Jan 222015
 
As some of you know, I’m separated from my wife of over two decades and preparing to divorce.  At first I couldn’t even think of getting involved with someone else, but after a year of not seeing or hearing from your ex, well, those inhibitions tend to dissolve.  I really do miss the company of others, especially the fairer sex.

A former coworker and longtime friend recommended I try Match.com, a site she swore had worked for her.  I was leery; I’d seen too many online-instigated romances fizzle or even explode.  But she ultimately convinced me and I created an account.

At first I kept it simple, with a sparse profile and only one head shot, and the results were commensurate: just a few views here and there, with no real engagement.  But when I finally resolved to get serious, and fleshed the profile out a bit more, the Likes started rolling in.  Success!

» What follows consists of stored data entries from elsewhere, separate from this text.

{"formula": "Al2Ga2Se3S3", "sg": "No. 8", "xc": "PET-OMAD-S (machine-learned potential)", "V/N [Å3/atom]": 20}
{"formula": "ScHf4N5", "sg": "I4/m", "xc": "GGA-PBE", "density of states N(E) averaged over approximately E_F ± 0.2 eV [states/eV per atom]": 0.268}
{"formula": "TaC", "sg": "P63mc", "xc": "GGA-PBEsol", "unit-cell parameter a [angstrom]": 3.396, "unit-cell parameter c [angstrom]": 10.98}
{"formula": "stannite-type CZGeS", "case": "neutral Ge vacancy (V_Ge), 32-atom cell, from the pure elements", "xc": "PET-OMat-S (machine-learned potential)", "formation energy [eV]": 3.1}
{"formula": "Si5C3", "sg": "No. 6", "case": "neutral Si vacancy (V_Si) (site 3 of 5), 32-atom cell, Si-rich", "xc": "PET-OMAD-S (machine-learned potential)", "formation energy [eV]": 0.1}
{"formula": "magnesium difluoride (001) surface", "sg": "No. 205", "case": "10.0 Å film", "xc": "GGA-PBE", "surface energy σ [J/m^2]": 0.7}
{"formula": "SiGe (11-20) surface", "sg": "No. 164", "case": "7.9 Å film, hydrogen-capped", "xc": "GGA-PBEsol", "ionisation energy [eV]": 4.7}
{"formula": "HgCd3S2Se2", "sg": "No. 6", "case": "substitutional Al impurity at the Hg site (Al_Hg), 1 in 4", "xc": "GGA-PBE", "remark": "doubtful", "substitutional energy [eV]": -1.4}
{"formula": "PtRh (10-10) surface", "sg": "No. 166", "case": "5.5 Å film", "xc": "GGA-PBEsol", "surface energy σ [J/m^2]": 2.4}
{"formula": "hexagonal graphite (carbon)", "measured": "band gap = 0.0 eV (graphite, 0 K)", "xc": "HSE", "calculated electronic band gap [eV]": 0.0}
{"formula": "InScN2", "case": "slab model of the (110) surface, about 9 Å thick ({100} on the underlying cubic axes), with Al for the outermost Sc", "xc": "GGA-PBE", "ionisation energy [eV]": 4.3}
{"formula": "AlBNSb (11-20) surface", "sg": "No. 156", "case": "5.1 Å film", "xc": "GGA-PBEsol", "ionisation energy [eV]": 4.5}
{"formula": "PbSnSi4Ge6", "sg": "No. 1", "xc": "revTPSS", "calculated electronic band gap [eV]": 0.0}
{"formula": "Sc2YN3", "sg": "No. 164", "case": "substitutional Ti impurity at the Sc site (Ti_Sc), 1 in 8", "xc": "DFT-LDA", "substitutional energy [eV]": 0.2}
{"formula": "NbZrTi2O8", "sg": "No. 21", "xc": "DFT-LDA", "remark": "doubtful", "ΔE_f [eV per atom]": -3.4}
{"formula": "CuPt-ordered GaInP2 (11-20) surface", "sg": "No. 160", "case": "8.0 Å film", "xc": "r²SCAN", "conduction band minimum below the vacuum level [eV]": 4.0}
{"formula": "NbOBrI", "sg": "No. 5", "xc": "MACE-MPA-0+D3(BJ) (machine-learned potential)", "bulk modulus B_0 [GPa]": 32}
{"formula": "W3Mo2N5", "sg": "Cm", "xc": "r²SCAN", "ΔE_f [eV per atom]": -0.3}
{"formula": "Cu4Co (100) surface", "sg": "No. 12", "case": "11.0 Å film", "xc": "GGA-PBEsol", "density of states N(E) averaged over approximately E_F ± 0.2 eV [states/eV per atom]": 0.817, "spin polarisation in the vicinity of the Fermi level [%]": -55.97, "highest spin magnetic moment among all atomic sites [μ_B]": 1.566}
{"formula": "Zr2O2TeS", "sg": "P21", "xc": "GGA-PBEsol", "calculated maximum bandgap in the neighbourhood of the Fermi energy [eV]": 1.526, "calculated energy separation between the highest filled and lowest empty states [eV]": 1.526}
{"formula": "NbN", "sg": "Fm-3m", "measured": "volume = 10.52 Å³/atom (diffraction)", "xc": "GGA-PBE", "V/N [Å3/atom]": 11}
{"formula": "Au", "case": "(111) film, about 7 Å thick, with Ag for the outermost Au", "xc": "GGA-PBEsol", "work function φ [eV]": 4.7}
{"formula": "In2Ga2SSe3", "sg": "P3m1", "case": "neutral Se-on-S antisite, 32-atom cell, from the pure elements", "xc": "PBE+D3(BJ)", "formation energy [eV]": 0.2}
{"formula": "ZnAl2O4 spinel", "sg": "Fd-3m", "xc": "HSE", "calculated electronic band gap [eV]": 5.9}
{"formula": "tantalum(III) nitride (10-10) surface", "sg": "No. 194", "case": "7.6 Å film", "xc": "PET-OMat-S (machine-learned potential)", "surface energy σ [J/m^2]": 1.7}
{"formula": "fluorite-type cobalt disilicide", "sg": "No. 225", "xc": "vdW-DF", "density of states N(E) averaged over approximately E_F ± 0.2 eV [states/eV per atom]": 0.354, "average Fermi velocity [10⁵ m/s]": 7.343}
{"formula": "Pt2STe", "sg": "No. 160", "xc": "optB88-vdW", "density of states N(E) averaged over approximately E_F ± 0.2 eV [states/eV per atom]": 0.537, "average Fermi velocity [10⁵ m/s]": 6.440}
{"formula": "MgCdO2", "sg": "P4/mmm", "xc": "SevenNet-l3i5 (machine-learned potential)", "bulk modulus B_0 [GPa]": 139}
{"formula": "TeSe8", "sg": "No. 1", "xc": "SevenNet-l3i5+D3(BJ) (machine-learned potential)", "remark": "doubtful: it relaxed to a cell whose proportions differ from the given one's by over 8%", "transverse acoustic velocity v_T in polycrystalline form [km s⁻¹]": 1.363, "elastic Debye temperature θ_D [K]": 153.9}
{"formula": "GeSi2", "sg": "C2/m", "xc": "PET-OMAD-S (machine-learned potential)", "V/N [Å3/atom]": 21}
{"formula": "Pt8SiGe3", "sg": "I4/mmm", "xc": "PET-OMat-S (machine-learned potential)", "C44 [GPa]": 51.06, "largest normal-mode wavenumber at the simulation cell's Brillouin-zone center [1/cm]": 345.1, "mixing enthalpy with respect to I4/mmm Pt2Si and I4/mmm Pt2Ge [meV atom⁻¹]": 2.958}
{"formula": "Ta2LiKO6", "sg": "No. 146", "xc": "RPBE", "calculated electronic band gap [eV]": 3.1}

Well, sort of.  Let me tally up the results for you:

  • One transgender person
  • Two gay men
  • Several temporary accounts
  • Numerous women who really don’t match
  • Way too many flakes and gold-diggers

Now, I have nothing against guys who like other guys or even guys who become girls; that’s their business and more power to them.  We could all be friends in other contexts.  But they’re not my choice for dating, which leaves me with those last three bullets.

Sigh.

So far, the few women I’ve found interesting don’t appear to return the sentiment.  Fair enough: it has worked both ways.  It’s doubly exasperating, though, when even Match thinks I’m a good fit for someone uninterested.  That leads me to conclude something that almost makes me give up: if Match and I find me 97% compatible with someone, and she rejects that, then the failure likely comes down to physical appearance.

Ouch.

I have mirrors at home, so I’m not completely delusional.  I know that in appearance I’m no real prize, and I can (begrudgingly) accept this.  But one always holds out hope for that nearsighted or inebriated profile browser.

Seriously, would YOU date this?  I didn't think so.

Seriously, would YOU date this? I didn’t think so.

When I expressed frustration on Facebook, another friend recommended OK Cupid.  So I gave that service a shot as well, and was even more disappointed by even more of those bottom three bullet items.  So many ladies looking for a discrete hookup or sugar daddy.  I’m too wary of the former and too poor for the latter.

Everyone offers encouragement and says hang in there, but I dunno.  At 53 I know precisely what I want and don’t really have the patience to date around until I find someone who can put up with me.  So in theory online matching sites should be ideal: enter some personal data, upload some soft-light photos, and wait for Probability to work.